2. The other portion of the proffered testimony of the witness since disqualified, and the judge's charge complained of, are both governed by the same principle of law. Exactly how much time elapsed after the occurrence to which the witness testified and the homicide we do not know, but it was certainly some days, and may be considerably longer. It is fairly inferable from the testimony that she placed the day of the week as Tuesday, for she said she told Johnson "Sunday after Tuesday night." Then, after she had informed him of what had happened, according to the prisoner's statement, he accosted Dixon about it, and after a talk with him they parted. The evidence of the past act, the completed act, days before, at another place, under no view was admissible under any issue before the jury, as ruled by the judge. Likewise it was a correct charge to instruct the jury that the law will not justify a man in deliberately killing another for a past act or an accomplished act of sexual intercourse with his affianced sweetheart. Jackson v. *Page 579 State, 91 Ga. 271 (18 S.E. 298, 44 Am. St. Rep. 22); Farmer
v. State, 91 Ga. 720 (18 S.E. 987); Baker v. State,111 Ga. 141 (36 S.E. 607).
The lurid language of Chief Justice Lumpkin in Biggs v.State, 29 Ga. 723 (76 Am. D. 630), so often quoted by counsel in cases similar to the one at bar, and frequently with telling effect, does not justify a homicide because of a past act of the character under discussion. In Ellison v. State, 137 Ga. 193,194 (4 a) (73 S.E. 255), it was said by this court, whose mouthpiece was Mr. Justice Lumpkin, a grandson of the Chief Justice who wrote the opinion in the Biggs case, that the facts in Biggs v. State, supra, "and the points actually decided were different from a case involving killing merely in revenge for a past offense. The language used in the discussion in that case has been considered, and held not to conflict with later rulings, so as to override them. Wilkerson v. State, 91 Ga. 729,733 (17 S.E. 990, 44 Am. St. Rep. 63); Gossett v. State,123 Ga. 431, 435 (51 S.E. 394)."
3. The verdict was supported by the evidence, and it was not error to refuse a new trial.
Judgment affirmed. All the Justices concur.

What the task requires:
Using the court opinion, reply to each of the following:
1. On which day of the week was it fairly inferable that the witness placed the occurrence?
2. Which Justice served as the court's mouthpiece in Ellison v. State?
3. What judgment was entered, and how many of the Justices concurred?

Records shown:
Task: estimate the r2SCAN result for C$_{6}$La$_{3}$Y (R3c, #161).
Answer: net magnetization 0.00 μ_B/atom

Q: What does PBE give for Ni2BeSi (Fm-3m)?
A: The net magnetization is 0.00 μ_B/atom.

Q: What does r2SCAN+D4 give for GaS (C2/m)?
A: The net magnetization is 0.00 μ_B/atom.

Q: What does r2SCAN give for La$_{2}$O$_{10}$SrTi$_{3}$ (Cmcm, #63)?
A: The net magnetization is 0.00 μ_B/atom.

Q: What does r2SCAN+rVV10 give for AgGaHgSe$_{3}$ (C2, #5)?
A: The net magnetization is 0.00 μ_B/atom.

Q: What does HSE06+D3 give for Br$_{14}$Pb$_{5}$Sr$_{3}$Te (Pm, #6)?
A: The net magnetization is 0.00 μ_B/atom.

Q: What does r2SCAN+rVV10 give for rock-salt caesium chloride (Fm$\bar{3}$m, #225)?
A: The net magnetization is 0.00 μ_B/atom.

Task: estimate the r2SCAN result for B$_{2}$Ba$_{2}$CaO$_{6}$ (C2/m, #12).
Answer: net magnetization 0.00 μ_B/atom

Q: What does rev-vdW-DF2 give for Cl$_{2}$Hf$_{2}$N (R$\bar{3}$m, #166)?
A: The net magnetization is 0.00 μ_B/atom.

Q: What does r2SCAN+rVV10 give for Ba2PtI2 (R-3m)?
A: The net magnetization is 0.00 μ_B/atom.

Task: estimate the r2SCAN result for K$_{2}$PdSe$_{2}$ (Cmc2$_{1}$, #36).
Answer: net magnetization 0.00 μ_B/atom

Q: What does r2SCAN give for Al$_{3}$CoGe$_{2}$Ru$_{2}$ (P$\bar{1}$, #2)?
A: The net magnetization is 0.00 μ_B/atom.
GGA-PBEsol run on Cd5Se3Te2 [I-4m2, tetragonal], neutral missing Se atom (v_Se) (site 2 of 2), supercell of 30 atoms finished: mean outward shift of the defect site's first shell of neighbours = -0.266 Å, largest shift of a host atom = 0.853 Å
crystal	method	remark	log10 of the desorption rate constant in s⁻¹ (200 °C)	log10 of the desorption rate constant in s⁻¹ (300 °C)	log10 of the desorption rate constant in s⁻¹ (400 °C)
SiCl2(CH3)2 adsorbate on Cu(111)	detailed balance with unit sticking on r2SCAN+rVV10//rev-vdW-DF2	the same calculation in rev-vdW-DF2 missed its lab check on binding energies	10.6	11.5	12.0
Al(CH3)F2 on the Al-terminated (100) surface of RuAl	detailed balance with unit sticking on rev-vdW-DF2	this method missed its lab check on binding energies	-7.1	-2.8	0.3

Solution:
1. Tuesday.
2. Mr. Justice Lumpkin, a grandson of the Chief Justice who wrote the opinion in the Biggs case.
3. The judgment was affirmed, and all the Justices concurred.